Wednesday, 11 December 2013

Playing Devils Advocate: I think most people have misunderstood QE's effect on yields.

One of the more common misunderstandings I come across is the idea that the Fed is keeping interest rates artificially low on government securities. This often manifests itself along the lines of:

“The Fed can’t stop QE or yields will shoot up and the government won’t be able to fund the deficit”
or…
“The Fed is funding the deficit. Who will buy the bonds when QE ends?”
and…
“Quantitative Easing increases the demand for bonds, and so yields fall”

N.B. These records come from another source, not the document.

Simulation summary

C7H7N5O3 [P-1, no. 2] was studied in r2SCAN+rVV10, where its hole mass (at 9° from a) equals 4.6 m_e, its hole mass (at 10° from [01−1]) equals 6.8 m_e and its hole mass (at 11° from [111]) equals 35 m_e. Within r2SCAN meta-GGA, BiLaO2Cl2 [P4mm, no. 99] is found to have a hole mass (in the ab plane) of 1.3 m_e and a hole mass (along c) of 22 m_e. Within r2SCAN+rVV10, SnNa2Br6 [P-31m, no. 162] is found to have a hole mass (in the ab plane) of 8.1 m_e and a hole mass (along c) of 1.0 m_e. InF3 [Pnma, no. 62] was studied in r2SCAN meta-GGA, where its hole mass (along b) equals 1.8 m_e and its hole mass (along c) equals 26 m_e. Eu(SH)Br [P63mc] was studied in r2SCAN+rVV10, where its hole mass (in the ab plane) equals 28 m_e. Within r2SCAN meta-GGA, BaCa2Zr2O7 [Imm2] is found to have a hole mass (along c) of 1.2 m_e and a hole mass (along a) of 1.3 m_e. CrSc3Na3O8 [R-3m, no. 166] was studied in r2SCAN+U, where its hole mass (in the ab plane) equals 4.0 m_e. Ba2PuO6H [P1, no. 1] was studied in r2SCAN meta-GGA, where its hole mass (at 14° from [1−10]) equals 2.7 m_e, its hole mass (at 13° from [110]) equals 8.2 m_e and its hole mass (at 10° from the normal to the ab plane) equals 23 m_e. Within r2SCAN meta-GGA, delafossite AgYbO2 is found to have a hole mass (in the ab plane) of 1.9 m_e and a hole mass (along c) of 7.5 m_e. Within r2SCAN+rVV10, C12H19NOZn [P-1] is found to have a hole mass (at 9° from [1−1−1]) of 2.5 m_e, a hole mass (at 20° from [110]) of 8.9 m_e and a hole mass (at 24° from [101]) of 19 m_e. Within r2SCAN meta-GGA, NiY6Si2S14 [P3, no. 143] is found to have a hole mass (in the ab plane) of 3.8 m_e and a hole mass (along c) of 6.7 m_e. ordered Na0.5Li0.5F [R-3m, no. 166] was studied in r2SCAN meta-GGA, where its hole mass (in the ab plane) equals 6.5 m_e and its hole mass (along c) equals 6.0 m_e. Within r2SCAN+rVV10, C20H15NO [P-1, no. 2] is found to have a hole mass (at 12° from [1−1−1]) of 8.0 m_e and a hole mass (at 17° from a) of 15 m_e. Within r2SCAN meta-GGA, CaMgP2O7 [P-1] is found to have a hole mass (at 15° from [1−11]) of 4.6 m_e, a hole mass (at 18° from [011]) of 17 m_e and a hole mass (at 14° from [11−1]) of 31 m_e. C9H10NO12Tb [P-1] was studied in r2SCAN+rVV10, where its hole mass (at 19° from c) equals 34 m_e. TlBa2MnCl8 [P-1] was studied in r2SCAN+U+rVV10, where its hole mass (at 3° from [110]) equals 0.63 m_e, its hole mass (at 8° from [1−10]) equals 16 m_e and its hole mass (at 5° from the normal to the ab plane) equals 49 m_e. Cu2BaF8 [C2, no. 5] was studied in r2SCAN meta-GGA, where its hole mass (at 2° from c) equals 6.2 m_e, its hole mass (along b) equals 7.6 m_e and its hole mass (at 2° from the normal to the bc plane) equals 16 m_e. Within r2SCAN+rVV10, Ag2CuSe2O6 [C2/m, no. 12] is found to have a hole mass (along b) of 2.4 m_e and a hole mass (at 18° from a) of 37 m_e. Within r2SCAN meta-GGA, AgCu4F7 [Imm2] is found to have a hole mass (along a) of 3.8 m_e, a hole mass (along c) of 6.1 m_e and a hole mass (along b) of 20 m_e. ordered W0.75Mo0.25Te2 [P-6m2, no. 187] was studied in r2SCAN+rVV10, where its hole mass (in the ab plane) equals 0.64 m_e and its hole mass (along c) equals 4.6 m_e. Within r2SCAN meta-GGA, Rb2ZrP2O8 [P-3, no. 147] is found to have a hole mass (in the ab plane) of 11 m_e and a hole mass (along c) of 27 m_e. Within r2SCAN meta-GGA, GaSO4F [C2/c, no. 15] is found to have a hole mass (at 10° from [10−1]) of 1.4 m_e, a hole mass (along b) of 3.6 m_e and a hole mass (at 9° from [101]) of 5.5 m_e. Within r2SCAN+rVV10, NaInSnSe4 [I-4] is found to have a hole mass (in the ab plane) of 2.3 m_e and a hole mass (along c) of 1.4 m_e. Within r2SCAN meta-GGA, KAuI4O12 [C2, no. 5] is found to have a hole mass (normal to the bc plane) of 10 m_e, a hole mass (along c) of 13 m_e and a hole mass (along b) of 15 m_e. ordered NBr0.5Cl0.5 [C2/c, no. 15] was studied in r2SCAN+rVV10, where its hole mass (at 22° from [101]) equals 0.92 m_e and its hole mass (at 8° from [10−1]) equals 1.7 m_e. BiMgSrH [P4/nmm, no. 129] was studied in r2SCAN meta-GGA, where its hole mass (in the ab plane) equals 0.94 m_e and its hole mass (along c) equals 0.18 m_e. PuKBr6 [R-3, no. 148] was studied in r2SCAN+rVV10, where its hole mass (in the ab plane) equals 8.4 m_e and its hole mass (along c) equals 11 m_e. Within r2SCAN+rVV10, IrGdCl6 [C2, no. 5] is found to have a hole mass (at 12° from c) of 1.6 m_e, a hole mass (at 12° from the normal to the bc plane) of 2.5 m_e and a hole mass (along b) of 14 m_e. AlCdBr4 [P-1, no. 2] was studied in r2SCAN+rVV10, where its hole mass (at 18° from [01−1]) equals 2.9 m_e, its hole mass (at 24° from [1−1−1]) equals 5.7 m_e and its hole mass (at 20° from [101]) equals 9.3 m_e. Cd(H2PO3)2·H2O [P-1] was studied in r2SCAN+rVV10, where its hole mass (at 22° from [1−10]) equals 3.0 m_e, its hole mass (at 18° from [101]) equals 3.5 m_e and its hole mass (at 14° from [110]) equals 12 m_e. Within r2SCAN+rVV10, C13H15NO2 [P-1, no. 2] is found to have a hole mass (at 21° from b) of 9.8 m_e and a hole mass (at 3° from [1−11]) of 25 m_e. CaAgSe2O6 [C2/c, no. 15] was studied in r2SCAN meta-GGA, where its hole mass (along b) equals 33 m_e.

DFT results

formula  symmetry  case  method  remark  result
fcc Ir  -  Si-vacancy complex, lowest-energy structure on the migration pathway  RPBE  the same calculation in PBEsol missed its lab check  V_rel -6.8 Å3
TiO₂ (rutile phase, 8-f.u. supercell, 1 Ti replaced with Te)  -  stress-free, space group Cm  PBEsol  not checked against measurements  frequency of the lowest optical mode at Γ in the 24-atom cell without LO-TO splitting 44 1/cm; highest optical phonon frequency at q = 0 (24-atom cell, no non-analytical correction) 772 1/cm
clean Mo(110)  -  Si atom (in SiH; bonded to H, and to 4 Mo of the surface) of reacted SiH4 (split into SiH (on Mo) and 3 × H (on Mo)), surface coverage 0.89 nm⁻²  r2SCAN on r2SCAN+rVV10 geometries  other products may be lower  ground-state Bader charge of Si 0.48 e; net Bader charge of the core-ionized silicon atom, core-hole charge included -0.26 e; Bader electron gain ΔN of the adsorbate in response to core ionization (overestimates the transferred charge) 1.41
electron ionization of gaseous SnH₂(C₂H₄) with neutral loss of SnH₂ to leave C₂H₄⁺ and 2 free electrons  -  -  B2GP-PLYP-D3(BJ)//ωB97X-D3(BJ)  not checked against measurements  thermochemical threshold E_th(0 K) 10.85 eV
intermetallic Ba₃Al₅  No. 194  r²SCAN geometry  r2SCAN + Boltzmann transport with a constant mean free path  this method missed its lab check; the mean Hall coefficient's sign depends on the scattering that is assumed  ordinary low-field Hall coefficient R_H for B ∥ a at 295 K (negative for electrons) 5.25 ×10⁻¹⁰ m³/C; ordinary part of the weak-field Hall coefficient at 295 K for H//c (R_H < 0 if electron-like) -0.688 ×10⁻¹⁰ m³/C; direction-averaged ordinary low-field Hall coefficient R_H at 295 K (negative for electrons) 3.27 ×10⁻¹⁰ m³/C
the gas-phase dissociation CrO2HEt → CrO2Et + H  -  -  B2GP-PLYP-D3(BJ)//ωB97X-D3(BJ)  not checked against measurements; the double hybrid and the other functionals disagree; spin-contaminated  D_0 3.46 eV
reaction Ti(cyclo[CCHCHCHCH])* → Ti* + cyclo[CCHCHCHCH]* on Si-terminated C54-TiSi2(111) precovered with 8.8 Si per nm²  -  1.36 nm² of surface per periodic cell  optB88-vdW//rev-vdW-DF2  this method puts whole depositions too far uphill  ΔE_r (each adsorbed species calculated separately) 1.88 eV
amorphous SiOCN network in which 11% of the atoms are hydrogen (simulation cell Si₄₀O₄₀N₁₈C₁₀H₁₄)  -  one N2 molecule, bottleneck in one glass model, ring made of 7 Si, 2 N and 5 O atoms, centred 1.76 Å from the nearest unperturbed host atom, closest guest–host contact N–O at 2.38 Å  PBE0-D3(BJ) on r2SCAN+rVV10 geometries  not checked against measurements; the glass is a bond-switching model; for the intact gas, which may also react with the glass  E_TS − E_gas for permeation (TS: highest point of the easiest path through the glass, gas: free-gas reference state) 2.13 eV; diffusion barrier (highest point on the lowest-barrier path through the glass, relative to the lowest-energy site) 2.46 eV
clean Ru(0001)  -  reaction Ru(EtCp)(NC4H4) → Ru(EtCp)* + NC4H4* (Ru(EtCp)(NC4H4) = (ethylcyclopentadienyl)(pyrrolyl)ruthenium) at a full inhibitor layer of bis(dimethylamino)dimethylsilane (bound by SiMe2(NMe2)2 → SiC6H17N2* + ½ H2; 1.9 per nm²), cell footprint 1.57 nm²  r2SCAN+rVV10  not checked against measurements; the inhibitors move aside, over an unknown barrier; the top may be a constrained point on the way into the layer  E_TS relative to the separated reactants 0.97 eV; change in transition-state energy on inhibition, inhibited minus uninhibited, most favourable site on each surface 4.57 eV
CHF₃ adsorbed on H-terminated Si(111), with one H on each top Si atom  -  undissociated, 0.87 molecules/nm²  HSE06-D3//r2SCAN+rVV10  not checked against measurements  adsorption energy, defined as E(adsorbate/surface) − E(surface) − E(free adsorbate) -0.14 eV
single Pb adatom on a MoS₂ monolayer  -  -  HSE06+D3(BJ)//r2SCAN+rVV10  the same calculation in r2SCAN+rVV10 missed its lab check on metal adatoms  adsorption energy referenced to the isolated gas-phase atom (negative if bound) -1.310 eV
gaseous GaCl(PH3)  -  name: chloro(phosphine)gallium  ωB97X-D3(BJ)  -  energy of zero-point vibrations 0.737 eV; lowest harmonic frequency 96 1/cm; highest normal-mode frequency (harmonic) 2504 1/cm
CHCHCH on Si-terminated TaSi₂(101̄2)  -  -  RPBE//rev-vdW-DF2  the same calculation in rev-vdW-DF2 missed its lab check  formation energy relative to CH₄(g) and H₂(g) 3.32 eV
formation of the MoOF₂⁺/F⁻ ion pair in electron collisions with free MoOF₃ molecules  -  -  B2GP-PLYP-D3(BJ)//ωB97X-D3(BJ)  not checked against measurements  thermochemical threshold E_th(0 K) 10.73 eV
GeSi₃  No. 115  substitutional Rh impurity at the Si site, ordered alloy, 4-fold Si-coordinated 1c site, mean host bond length 2.36 Å  HSE06  less sure for a partly filled d or f shell; this method missed its lab check  donor level (+/0) above E_v 0.43 eV; donor level (+/0) below E_c 0.49 eV; acceptor level (0/-) above E_v 0.67 eV; acceptor level (0/-) below E_c 0.26 eV
PtAl  P213  interstitial Pt  r2SCAN  not checked against measurements  E_f,eff (300 °C, stoichiometric composition) 4.14 eV
Ruddlesden-Popper Sr2TiO4  -  (001) film at -1% biaxial strain, space group I4/mmm, the ideal Ruddlesden-Popper cell's axes a ≤ b  LDA  not checked against measurements  a 3.796 angstrom; lattice parameter b 3.796 angstrom; cell length c 12.460 angstrom; volume per f.u. 89.77 Å3; ⟨B–X–B⟩ angle (B = octahedral cation, X = bridging anion) 180.0 deg
SiH₃I* → SiH₂I* + H* on Cu(111)  -  -  optB88-vdW//rev-vdW-DF2  the same calculation in rev-vdW-DF2 missed its lab check  E_a from the adsorbed reactant 0.03 eV; transition-state energy referenced to the vapour-phase reactant -0.49 eV
SrZrO₃ (perovskite)  -  pseudomorphic (001) layer, equibiaxial strain -3%, crystal symmetry P21/m, pseudocubic axis convention a ≤ b  LDA  not checked against measurements  a 3.933 angstrom; lattice parameter b 3.933 angstrom; cell length c 4.157 angstrom; volume per f.u. 64.32 Å3; ⟨B–X–B⟩ angle (B = octahedral cation, X = bridging anion) 153.0 deg; greatest deviation of any interaxial angle from 90° 0.2 deg
T-phase (P42/nmc) Hf₀.₅Zr₀.₅O₂ (110) film with 6 layers of metal ions and vacuum on both sides  -  indexing cell: 3.6 × 3.6 × 5.2 Å, cation order: alternating Hf/Zr planes, biaxial strain: -1.5%, adsorbates: none  r2SCAN+rVV10  not checked against measurements; it may have no barrier to the lower form; only metastable; the k-mesh can miss a band edge  energy from the valence band maximum to the vacuum level (average of both surfaces) 7.64 eV; χ (mean of both faces) 3.70 eV; computed E_g (counting any surface states) 3.94 eV
gas-phase EI fragmentation pathway SbH₂Br + e⁻ → SbH₂ + Br⁺ + 2e⁻  -  -  r2SCAN-D4//ωB97X-D3(BJ)  not checked against measurements  thermochemical threshold E_th(0 K) 14.52 eV
gas-phase dissociation GeMe2(NH2)2⁺ → GeMe2(NH2)⁺ + NH2  -  -  ωB97M-V//ωB97X-D3(BJ)  not checked against measurements  energy of dissociation at 0 K 1.41 eV
nitrogen incorporated in place of oxygen in an amorphous In-Ga-O network (In-to-Ga ratio of 1 to 5)  -  site: O, original first shell: 3 Ga at 1.91/2.06/2.07 Å + 1 In at 2.33 Å  HSE06  a learned potential made the glass; not checked against measurements, and a related check on crystals missed; a single hole may be bound too weakly; one site in one model  correlation energy U -0.52 eV
dissociation of CHNH* into HCN* and H* on N-terminated ε-TaN(101̄1)  -  -  optB88-vdW//rev-vdW-DF2  not checked against measurements  ΔE_r (each adsorbed species calculated separately) -0.46 eV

crystal & space group & system & theory & remark & result \\
\hline
K2HfPoO6 & Fm-3m & - & DFT (PBEsol) & doubtful & harmonic mean of the directional hole effective masses 1.388 m_e \\
Cd6TiO8 & Fm-3m & - & DFT (PBEsol) & doubtful: the gap is so narrow that the bands may be inverted & harmonic mean of the directional hole effective masses 0.825 m_e \\
tetragonal magnesium copper aluminum sulfide (Mg2CuAlS4) & I-42m, #121 & - & SCAN & doubtful & harmonic mean of the directional hole effective masses 1.804 m_e \\
tetragonal Rb5RhTeO2 & P4/mmm, #123 & - & BEEF-vdW & doubtful & harmonic mean of the directional hole effective masses 4.263 m_e \\
monoclinic gold chromium sulfide (AuCrS2) & P2/c, #13 & - & DFT (r2SCAN) & not the ground state & harmonic mean of the directional hole effective masses 0.417 m_e; modulus of rigidity (Hill average) 36.36 GPa; VRH Young's modulus 95.89 GPa; maximum local spin moment 2.885 μ_B; νH 0.319; aggregate compressional wave velocity VP 4.445 km/s \\
monoclinic scandium gallium nitride (Sc5GaN6) & C2/m, #12 & +2% isotropic strain within the (001) plane & MS1 & - & harmonic mean of the directional hole effective masses 0.429 m_e \\
monoclinic C7H6As2 & P2_1, #4 & at the lattice parameters of C7H6P2 & HSE06+D3 & doubtful & harmonic mean of the directional hole effective masses 2.036 m_e \\
PbN3Br & P21/m & - & DFT (r2SCAN) & doubtful & harmonic mean of the directional hole effective masses 1.233 m_e \\
rhombohedral gold scandium oxide (AuScO2) & R-3m, #166 & at the lattice parameters of AgScO2 & PBEsol+U & - & harmonic mean of the directional hole effective masses 0.345 m_e; modulus of rigidity (Hill average) 47.62 GPa; VRH Young's modulus 129.0 GPa; elastic constant C11 212.3 GPa; elastic constant C12 77.35 GPa \\
monoclinic Si2C3 & C2/m, #12 & - & DFT-LDA & - & harmonic mean of the directional hole effective masses 0.424 m_e \\
rhombohedral ordered ScIn0.5Ga0.5O3 & R3, #146 & R3 chemical order, 67% hetero-pairs & DFT-LDA & doubtful & harmonic mean of the directional hole effective masses 2.237 m_e \\
monoclinic indium gallium aluminum phosphide (In3Ga2AlP6) & Pm, #6 & +2.25% [010]/[100] shear strain & DFT (r2SCAN) & - & harmonic mean of the directional hole effective masses 0.254 m_e; E_strain 2.044 meV atom⁻¹; σ_shear 1.270 GPa \\
monoclinic ordered Ba0.5Ca0.5Cu2O3 & P2_1/m, #11 & - & DFT (PBEsol) & doubtful: two programs disagree under PBEsol & harmonic mean of the directional hole effective masses 1.480 m_e \\
AgZnCdTlS4 & Ama2 & - & DFT (PBEsol) & doubtful: the gap is so narrow that the bands may be inverted & harmonic mean of the directional hole effective masses 0.123 m_e \\
Pb4CdS2Se3 & R-3m & on the lattice of Pb4MgS2Se3 & r²SCAN+SOC & - & harmonic mean of the directional hole effective masses 0.129 m_e \\
monoclinic hafnium titanium tin sulfide (Hf2Ti2SnS10) & C2/m, #12 & +1.6% isotropic strain within the (100) plane & r²SCAN+D3(BJ) & - & harmonic mean of the directional hole effective masses 0.743 m_e; E_strain 3.055 meV atom⁻¹; average in-plane stress (tensile positive) 1.522 GPa \\
trigonal lanthanum lithium cadmium arsenide (LaLiCdAs2) & P3m1, #156 & +0.75% isotropic strain within the (0001) plane & DFT-LDA & - & harmonic mean of the directional hole effective masses 0.223 m_e \\
monoclinic C8H2Cl4O4 & C2/m, #12 & - & vdW-DF2 & doubtful & harmonic mean of the directional hole effective masses 4.463 m_e \\
monoclinic ordered Rb1.5K0.5CuSb & Pm, #6 & - & DFT (r2SCAN) & doubtful & harmonic mean of the directional hole effective masses 1.921 m_e \\
triclinic MgAs4O8 & P-1, #2 & - & r²SCAN+D3(BJ) & doubtful: it relaxed to a cell whose proportions differ from the given one's by over 8% & harmonic mean of the directional hole effective masses 1.536 m_e \\
rhombohedral ordered K0.5Li0.5NbSe3 & R3, #146 & - & AK13 & - & harmonic mean of the directional hole effective masses 0.606 m_e \\
monoclinic hafnium tungsten oxide (HfWO5) & Pm, #6 & -1% isotropic strain within the (001) plane & DFT (PBEsol) & doubtful & harmonic mean of the directional hole effective masses 2.467 m_e \\
monoclinic MgK2SiTeSe3 & Cm, #8 & - & DFT (r2SCAN) & doubtful & harmonic mean of the directional hole effective masses 0.793 m_e \\
cubic Pb2CdSeO6 & Fm-3m, #225 & - & DFT (PBEsol) & doubtful & harmonic mean of the directional hole effective masses 1.648 m_e \\
monoclinic cesium aluminum telluride (CsAlTe2) & C2/c, #15 & - & AM05 & - & harmonic mean of the directional hole effective masses 0.970 m_e \\
tetragonal Rb2PbBr2I2 & I4/mmm, #139 & - & DFT (PBEsol) & - & harmonic mean of the directional hole effective masses 0.291 m_e \\
tetragonal barium lanthanum niobium oxide (BaLa2Nb2O9) & I4/mmm, #139 & - & DFT (PBEsol) & doubtful & harmonic mean of the directional hole effective masses 1.740 m_e \\
orthorhombic strontium tin titanium oxide (SrSn3Ti4O12) & Amm2, #38 & pressure: 16 GPa & MVS & - & harmonic mean of the directional hole effective masses 0.536 m_e \\
cubic KYHfTiO6 & F-43m, #216 & pressure: 4 GPa & mBJ & - & harmonic mean of the directional hole effective masses 1.361 m_e \\
rhombohedral ordered LiLuPdSi0.5Ge0.5 & R3m, #160 & - & mTASK & - & harmonic mean of the directional hole effective masses 0.178 m_e \\
monoclinic SbSe2 & C2/m, #12 & +2% isotropic strain within the (001) plane & DFT-LDA & - & harmonic mean of the directional hole effective masses 0.195 m_e \\
monoclinic C2H8N6NiS2 & P2_1/c, #14 & - & optB88-vdW & doubtful & harmonic mean of the directional hole effective masses 4.713 m_e \\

People are more than happy to accept that QE drives up equity valuations as investors re-balance portfolios towards risky assets, yet struggle to make the connection that the flip side of this is lower speculative demand for long term bonds and that yields are determined by the market (as things stand currently), so expansionary policy must be reflected in yields. If the market does not price in expansionary policy, it is not functioning correctly, but it does and yields rise under QE. For this reason it is not easy to target yields and inflation simultaneously in free markets. In the current environment yield targeting takes a lower degree of importance to inflation and employment targeting.

This misunderstanding continues for many reasons:
  1. A lot of confusion between real and nominal rates, and high yield vs. government debt yields.
  2. Trying to fit data to theories rather than the other way around.
  3. Because the truth, like many things in economics and finance, is actually very counter-intuitive and hard to accept without deeper thought.
  4. Economists are not always traders, and there is some trouble understanding how market participants act.
  5. The Fed is an easy target for venting frustrations.
I want to explain why this is misguided, because it leads to a lot of unnecessary fear regarding government funding, as well as poor decision making for unsophisticated investors. It is also leads to a trap where economists call for more QE to keep interest rates from rising, despite a strong possibility that QE is exactly what is making them rise in the first place.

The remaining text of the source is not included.